Validation and Testing
To bring this project closer to engineering-grade documentation, validation should include:
- verify I2C communication with the INA219
- compare voltage and current readings against a known reference meter where possible
- confirm that calculated power values remain plausible under known load conditions
- test CSV or SQLite logging over repeated intervals
- evaluate dashboard export or local visualization if used
- run extended trials to assess uptime and data retention
If the system behaves inconsistently, the issue may be related to wiring, sensor limits, current-path design, power stability, or storage configuration rather than to the monitoring concept itself.
Suggested Performance Metrics
For a more rigorous evaluation, the monitoring system can be assessed using several simple metrics:
- sensor stability: consistency of repeated voltage and current readings under unchanged conditions
- logging reliability: whether energy observations are stored without loss over long runs
- uptime: how consistently the node continues operating without intervention
- data completeness: whether the expected number of records is captured over time
- operational usefulness: whether the monitored data helps explain system behavior under varying sunlight and load
Even simple tracking of these metrics improves the project’s value as an experimental microgrid monitoring platform.

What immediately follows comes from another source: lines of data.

F -0.723 -7.947 -7.892
F -3.348 -7.689 -7.928
F -4.307 -2.439 -7.859
F -1.652 -2.211 -7.941
F -5.698 -7.931 -7.807
F -9.314 -2.452 -7.84
F -6.66 -2.196 -7.762
F -8.386 -7.767 -7.736
F -3.003 -10.405 -7.621
F -2.006 -4.922 -7.614
P -0.506 -2.214 -6.963
P -4.484 -7.697 -6.937
F -4.595 -6.274 -6.464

Renewable Energy Data and the Future of SDG 7
As renewable energy adoption accelerates worldwide, monitoring technologies will become increasingly important.
Energy monitoring networks allow governments, researchers, and communities to:
- evaluate renewable energy performance
- optimize microgrid operation
- improve energy planning
- support sustainable development policies
Low-cost computing platforms such as Raspberry Pi make it possible for educational institutions, citizen science initiatives, and small communities to experiment with renewable-energy monitoring systems. These projects demonstrate how open hardware and open-source software can strengthen energy governance while advancing SDG 7 – Affordable and Clean Energy.
Reproducibility
All code, documentation, and supporting build materials necessary to reproduce the prototype are included in the project repository. The design intentionally relies on widely available Raspberry Pi hardware, open-source Python libraries, and common power-monitoring components so that it can be rebuilt in classrooms, labs, and independent renewable-energy projects.

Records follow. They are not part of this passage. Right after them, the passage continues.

Ti 9.627 0.244 16.559
O 8.564 2.064 16.814
Ti 7.526 3.84 17.118
O 5.789 2.874 17.29
O 9.22 4.879 17.29
Bi 5.983 6.48 17.38
Ti 4.006 3.905 17.688
Ti 9.197 6.939 17.688
Ti 5.262 1.149 18.059
Ti 10.982 4.492 18.059
O 3.547 0.222 18.18
O 12.632 5.531 18.18
Ti 2.287 1.81 18.293
Ti 11.866 7.408 18.293
Ti 8.705 1.823 18.65
O 7.089 0.745 18.959
O 10.437 2.701 18.959

A (111) slab (4 Bi, 28 O and 32 Ti atoms, net moment 7.1 μB), relaxed in r2SCAN with the first 26 atoms held:
64
Lattice="8.356 0 0 -3.6321 8.5521 0 0 0 25.7196" pbc="T T F"
O 0.704 1.16 10.864
Ti 4.836 2.008 10.988
Bi 2.54 7.625 11.023
Ti 3.877 4.689 11.058
O -0.347 5.537 11.182
Ti -0.389 7.545 11.501
Ti 1.994 2.472 11.59
O 3.285 0.995 11.851
O 1.994 4.434 11.918
Ti 7.509 1.837 12.01
O -2.184 7.393 12.412
Ti 0.112 4.396 12.814
O 5.626 1.799 12.906
O 4.336 5.238 12.973
Ti 5.626 3.762 13.233
Ti 4.377 7.241 13.323
O 7.968 0.696 13.642
Ti 3.744 1.544 13.765
Ti 2.785 4.226 13.836
Bi 1.448 7.161 13.801
O -1.439 5.073 13.96
Ti -1.481 7.081 14.278
Ti 0.902 2.008 14.368
O 2.193 0.532 14.629
O 0.902 3.97 14.696
Ti 6.417 1.373 14.788
O -0.751 2.993 7.5
O -1.999 6.225 7.481
Ti -0.692 4.833 7.835
Bi 3.541 8.145 7.85
Ti -2.056 8.158 8.01
O 1.81 1.562 8.134
Ti 5.901 2.587 8.329
Ti 4.88 5.326 8.416
O 0.627 6.058 8.49
Ti 3.06 2.893 8.852
Ti 0.723 7.943 8.882
O 4.373 1.429 9.05
Ti 0.278 2.28 9.114
O 3.058 4.826 9.149
O -1.15 7.865 9.701
Ti 1.205 4.881 9.978
O 6.728 2.294 10.12
O 5.387 5.745 10.257
Ti -1.66 4.252 10.501
Ti -3.042 7.778 10.461
O 5.059 6.916 15.203
Ti -0.948 3.936 15.605
O 4.547 1.359 15.652
O 3.217 4.769 15.776
Ti 4.539 3.332 15.998
Ti 3.184 6.738 16.246
O 6.903 0.202 16.349
Ti 2.681 1.017 16.509
Ti 1.655 3.68 16.528
O 5.845 4.626 16.814
Ti -0.098 1.441 17.026
Ti -2.562 6.717 16.983
Bi 0.324 6.708 17.101
O 1.225 0.083 17.404
Ti 5.4 0.985 17.433
O -0.045 3.342 17.522
O 4.128 6.533 17.78
Ti 6.478 3.322 18.122

A (201) slab (5 Bi, 35 O and 40 Ti atoms, net moment 5.3 μB), relaxed in r2SCAN with the first 28 atoms held:
80
Lattice="9.77 0 0 4.796 8.5119 0 0 0 26.6352" pbc="T T F"
Ti 4.836 2.716 11.246
Ti 9.825 5.632 11.246
O 4.679 4.683 11.779
Ti 6.416 5.739 11.752
O 8.189 6.734 11.779
Bi 7.902 3.196 12.124
O 5.415 7.452 12.124
Ti 9.388 0.653 12.497
O 1.356 1.709 12.469
O 12.411 8.17 12.469
Ti 5.979 0.76 13.002
Ti 10.969 3.676 13.002
Ti 3.128 1.478 13.318
O 4.846 2.482 13.318
O 10.025 5.508 13.318
Ti 11.743 6.512 13.318
Ti 3.902 4.314 13.633
Ti 8.892 7.23 13.633
Ti 5.483 7.337 14.139
O 3.745 6.281 14.166
O 7.255 8.332 14.166
O 9.456 0.538 14.511
Bi 6.968 4.794 14.511
O 6.682 1.256 14.856
Ti 8.454 2.251 14.884
O 10.192 3.307 14.856
Ti 5.045 2.358 15.39
Ti 10.035 5.274 15.39
Bi 9.765 0.009 6.929
O 4.475 5.09 7.753
O 7.935 7.111 7.753
Ti 6.095 6.288 7.874
Ti 2.868 0.482 8.287
Ti 12.738 6.249 8.287
O 2.199 2.435 8.479
O 11.365 7.792 8.479
Ti 3.889 3.415 8.576
Ti 9.681 6.8 8.576
Ti 5.708 1.05 8.951
Ti 10.849 4.055 8.951
Bi 8.826 1.615 9.408
O 5.651 3.096 9.364
O 9.094 5.108 9.364
Ti 7.307 4.215 9.571
O 6.293 5.951 9.779
Ti 5.258 7.722 9.937
O 2.239 0.166 10.118
O 13.323 6.643 10.118
Ti 2.134 2.134 10.606
Ti 11.66 7.7 10.606
Ti 2.905 4.95 10.936
Ti 8.828 8.411 10.936
O 5.768 0.904 10.963
O 10.947 3.93 10.963
Ti 2.196 3.053 15.672
O 3.935 4.06 15.673
O 9.097 7.077 15.673
Ti 10.828 8.098 15.672
Ti 3.198 0.269 16.039
Ti 12.762 5.858 16.039
Ti 9.565 0.351 16.504
O 1.558 1.39 16.529
O 12.59 7.837 16.529
O 8.541 2.103 16.868
Ti 7.512 3.863 17.233
O 5.759 2.866 17.253
O 9.242 4.901 17.253
Bi 5.952 6.533 17.3
Ti 4.006 3.906 17.682
Ti 9.196 6.939 17.682
Ti 5.256 1.138 18.048
Ti 10.994 4.491 18.048
O 3.543 0.216 18.18
O 12.639 5.532 18.18
Ti 2.303 1.815 18.295
Ti 11.854 7.396 18.295
Ti 8.608 1.988 18.779
O 7.086 0.715 18.958
O 10.465 2.689 18.958
O 7.714 3.518 19.071

A (241) slab (5 Bi, 35 O and 40 Ti atoms, net moment 8 μB), relaxed in r2SCAN with the first 34 atoms held:
80
Lattice="9.77 0 0 1.2387 9.7806 0 0 0 26.6382" pbc="T T F"
O 10.544 7.195 10.979
O 5.388 8.816 11.505
Ti 7.703 0.586 11.622
O 9.475 1.464 11.58
Ti 8.698 3.354 11.622
O 8.708 5.427 11.842
Ti 2.546 7.006 11.956
Ti 8.908 7.477 12.17
Bi 1.994 4.107 12.28
O 2.614 8.997 12.28
Ti 4.851 0.738 12.391
Ti 1.442 1.208 12.605
O 5.051 2.787 12.719
Ti 5.061 4.861 12.939
Ti 6.056 7.629 12.939
O 4.284 6.75 12.981
O 9.61 9.179 13.056
O 3.215 1.019 13.582
Ti 6.769 2.57 13.699
O 8.541 3.448 13.657
Ti 7.764 5.337 13.699
O 7.774 7.411 13.919
Ti 1.613 8.99 14.034
Ti 7.974 9.46 14.248
O 0.441 1.201 14.358
Bi 1.061 6.091 14.358
Ti 3.917 2.722 14.468
Ti 0.508 3.192 14.682
O 4.117 4.771 14.796
Ti 4.127 6.845 15.016
Ti 5.122 9.613 15.016
O 7.437 1.382 15.133
O 3.35 8.734 15.059
O 2.281 3.003 15.66
O 7.904 5.021 7.453
Bi 5.28 9.685 7.78
Ti 4.428 3.274 8.174
O 4.236 5.185 8.158
Ti 8.088 6.607 8.362
Ti 4.66 7.07 8.549
O 8.364 8.62 8.528
O 6.211 2.813 8.726
Ti 7.931 3.72 8.779
Ti 6.928 0.828 8.898
O 6.407 6.801 9.377
O 1.845 9.389 9.497
Ti 9.647 1.424 9.634
Ti 9.941 8.441 9.645
O 9.615 3.476 9.697
Bi 2.828 2.033 10.013
Ti 3.516 4.949 10.021
Ti 9.856 5.454 10.188
O 3.535 7.034 10.186
Ti 7.019 8.584 10.266
Ti 3.607 9.049 10.426
O 5.95 0.855 10.659
Ti 5.979 2.907 10.836
O 5.214 4.824 10.938
Ti 7.014 5.659 10.87
Ti 5.832 4.538 15.789
O 7.602 5.427 15.778
Ti 6.84 7.322 15.825
O 6.848 9.395 16
Ti 9.306 1.097 16.109
Ti 5.756 1.667 16.283
O 9.335 3.012 16.442
Ti 2.947 4.728 16.45
Ti 9.361 4.895 16.481
Bi 9.821 8.208 16.745
O 3.197 6.69 16.927
Ti 2.888 1.745 17.01
Ti 3.119 8.741 16.995
O 1.187 0.815 17.118
O 6.361 3.301 17.205
Ti 5.749 9.281 17.68
O 6.476 7.466 17.831
Ti 4.901 6.453 17.859
O 4.563 1.479 18.074
Ti 4.789 3.534 18.249
O 4.859 5.115 19.156

A (130) slab (3 Bi, 21 O and 24 Ti atoms, net moment 5.4 μB), relaxed in r2SCAN with the first 18 atoms held:
48
Lattice="3.0206 0 0 0 14.4128 0 0 0 28.2009" pbc="T T F"
O 1.51 9.543 11.731
Bi 0 6.317 11.91
O 1.51 3.091 12.088
Ti 1.51 1.142 12.424
Ti 0 13.163 13.288
Ti 0 3.464 13.414
Ti 1.51 8.39 13.406
O 1.51 11.788 13.352
O 1.51 14.39 14.038
O 0 9.476 14.19
O 1.51 4.562 14.342
Ti 0 1.075 14.966
O 1.51 7.164 15.028
Ti 1.51 10.562 14.974
Ti 0 5.789 15.092
Ti 1.51 3.397 15.955
O 1.51 1.448 16.291
Bi 0 12.634 16.47
Bi 0 0.135 7.251
O 1.51 11.025 7.587
Ti 1.51 9.212 8.001
O 1.51 5.47 8.795
Ti 0 11.529 8.805
Ti 1.51 1.904 8.941
Ti 0 6.746 8.855
O 0 3.114 9.56
O 1.51 8.006 9.562
O 1.51 12.627 9.745
Ti 1.51 4.267 10.326
Ti 0 9.145 10.427
O 1.51 0.836 10.49
Ti 0 13.846 10.471
Ti 1.51 11.488 11.387
O 1.51 9.391 16.618
Ti 1.51 7.456 17
Ti 0 5.127 17.829
O 1.51 3.756 17.896
Ti 0 9.813 17.919
Ti 1.51 0.291 18.052
O 1.51 6.282 18.696
O 1.51 10.943 18.792
O 0 1.399 18.861
Ti 1.51 2.583 19.424
Ti 0 7.468 19.529
Ti 0 12.186 19.499
O 1.51 13.479 19.543
Ti 1.51 9.751 20.355
O 1.51 7.928 20.767

A (110) slab (2 Bi, 14 O and 16 Ti atoms, net moment 4.2 μB), relaxed in r2SCAN with the first 11 atoms held:
32
Lattice="3.0206 0 0 0 9.2914 0 0 0 27.6789" pbc="T T F"
O 1.51 7.326 11.381
Ti 0 8.555 12
Ti 1.51 5.461 12.193
Ti 1.51 1.771 12.421
O 1.51 3.634 13.086
O 1.51 9.256 13.256
Ti 0 3.309 14.423
Bi 0 6.533 14.513
Ti 0 0.466 14.603
O 1.51 3.81 15.771
O 1.51 0.14 15.941
Bi 0 3.345 7.285
Ti 0 9.157 7.42
Ti 0 6.439 7.674
O 1.51 0.574 8.647
O 1.51 6.133 8.976
Ti 1.51 8.051 9.551
Ti 1.51 4.279 9.66
Ti 0 1.284 9.897
O 1.51 2.482 10.583
O 0 4.865 10.972
Ti 1.51 1.994 16.691
Ti 1.51 7.629 16.79
Ti 0 4.486 17.013
O 1.51 5.779 17.576
O 0 8.257 17.968
O 1.51 1.396 18.596
Ti 0 2.712 19.152
Ti 1.51 8.573 19.258
Ti 1.51 5.263 19.441
O 1.51 3.506 20.187
O 1.51 6.984 20.156

A (150) slab (4 Bi, 28 O and 32 Ti atoms, net moment 6.6 μB), relaxed in r2SCAN with the first 32 atoms held:
64
Lattice="3.0206 0 0 0 21.2256 0 0 0 29.3138" pbc="T T F"
Ti 1.51 19.243 11.928
O 0 10.724 11.994
Ti 1.51 2.205 12.06
Ti 0 4.686 12.528
Ti 1.51 11.953 12.527
O 1.51 17.411 12.675
O 1.51 5.957 13.199
O 1.51 8.646 13.31
Ti 0 0.055 13.418
Bi 0 14.299 13.542
Ti 0 7.316 13.667
O 1.51 19.951 13.775
O 1.51 1.414 13.886
O 1.51 11.186 14.41
Ti 0 2.686 14.557
Ti 1.51 16.644 14.558
Ti 1.51 5.166 15.025
O 0 17.873 15.091
Ti 1.51 9.354 15.157
Ti 0 11.835 15.624
Ti 1.51 19.103 15.623
O 1.51 3.335 15.771
O 1.51 13.107 16.295
O 1.51 15.795 16.406
Ti 0 7.204 16.514
Bi 0 0.222 16.639
Ti 0 14.466 16.764
O 1.51 5.875 16.872
O 1.51 8.564 16.983
O 1.51 18.336 17.506
Ti 1.51 2.568 17.654
Ti 0 9.835 17.653
Bi 0 0.237 7.211
O 1.51 17.984 8.316
Ti 1.51 2.315 8.505
O 0 3.712 8.774
Ti 1.51 16.299 9.108
Ti 0 18.738 9.4
Ti 1.51 4.874 9.56
O 1.51 20.018 10.071
O 1.51 1.541 10.215
Bi 0 7.298 10.219
Ti 0 0.148 10.505
Ti 0 14.066 10.495
O 1.51 12.809 10.754
O 1.51 15.452 10.888
O 1.51 4.034 11.313
Ti 1.51 9.434 11.548
Ti 0 16.751 11.487
Ti 1.51 12.285 18.153
O 0 3.807 18.264
Ti 1.51 16.505 18.273
Ti 1.51 5.06 18.61
O 1.51 10.465 18.744
Ti 0 19.016 18.683
O 1.51 20.317 19.279
O 1.51 1.722 19.425
Ti 0 14.361 19.556
Ti 0 0.469 19.685
O 1.51 13.146 19.862
O 1.51 15.732 20.184
Ti 0 17.092 20.727
Ti 1.51 19.5 21.064
O 1.51 17.795 21.841

A (170) slab (5 Bi, 35 O and 40 Ti atoms, net moment 8.9 μB), relaxed in r2SCAN with the first 45 atoms held:
80
Lattice="3.0206 0 0 0 28.5433 0 0 0 29.6173" pbc="T T F"
Ti 1.51 2.703 11.793
Ti 0 24.552 11.921
Ti 0 5.22 11.989
Bi 0 14.886 11.955
Ti 1.51 27.069 12.117
O 1.51 9.241 12.337
O 1.51 6.557 12.518
Ti 1.51 17.328 12.71
Ti 0 7.959 12.836
O 0 18.607 13.106
O 1.51 25.329 13.057
O 1.51 11.886 13.155
Ti 0 0.713 13.376
Ti 1.51 19.887 13.502
O 1.51 2.115 13.694
O 1.51 27.974 13.876
Ti 1.51 10.146 14.096
Ti 0 3.452 14.223
Ti 0 12.663 14.292
Bi 0 22.329 14.257
Ti 1.51 5.968 14.419
O 1.51 16.684 14.639
O 1.51 14 14.82
Ti 1.51 24.771 15.013
Ti 0 15.402 15.139
O 1.51 4.228 15.36
O 0 26.05 15.409
O 1.51 19.329 15.457
Ti 0 8.156 15.678
Ti 1.51 27.33 15.805
O 1.51 9.558 15.997
O 1.51 6.873 16.178
Ti 1.51 17.589 16.398
Ti 0 10.895 16.526
Bi 0 1.229 16.56
Ti 0 20.106 16.594
Ti 1.51 13.411 16.721
O 1.51 24.127 16.942
O 1.51 21.443 17.123
Ti 1.51 3.67 17.315
Ti 0 22.845 17.441
O 0 4.95 17.711
O 1.51 11.671 17.662
O 1.51 26.772 17.76
Ti 0 15.599 17.981
Bi 0 0.216 7.184
Ti 1.51 2.424 8.245
O 0 3.84 8.355
O 1.51 25.432 8.649
Ti 1.51 5.077 9.014
Bi 0 7.57 9.407
Ti 1.51 23.84 9.613
Ti 0 26.298 9.648
O 1.51 1.841 10.031
O 1.51 27.64 10.184
Ti 0 0.489 10.47
Ti 1.51 9.826 10.494
O 0 11.248 10.634
O 1.51 4.44 10.852
Ti 0 21.775 11.249
Ti 1.51 12.488 11.335
O 1.51 23.196 11.477
O 1.51 20.55 11.645
Ti 1.51 6.238 17.992
O 1.51 14.43 18.368
O 1.51 17.014 18.381
Ti 1.51 25.041 18.72
Ti 0 18.429 18.799
Ti 0 27.587 18.853
Ti 1.51 20.886 19.064
O 1.51 3.04 19.173
O 1.51 0.403 19.302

The system is intended as a reference implementation rather than a certified utility monitoring node. Engineers adapting it for longer-term deployment should validate power stability, sensor placement, battery integration assumptions, data retention, and enclosure resilience under local operating conditions.
Conclusion
Building a Raspberry Pi solar microgrid monitoring system demonstrates how embedded sensing and local computation can support stronger renewable-energy infrastructure. By combining power sensors, local logging, and optional dashboard integration, the platform creates a flexible foundation for distributed clean-energy observation.
Although compact, the design reflects a broader sustainability principle: energy resilience depends on energy visibility. When renewable systems can be measured continuously and interpreted effectively, communities are better positioned to optimize performance, expand access, and strengthen clean-energy transitions.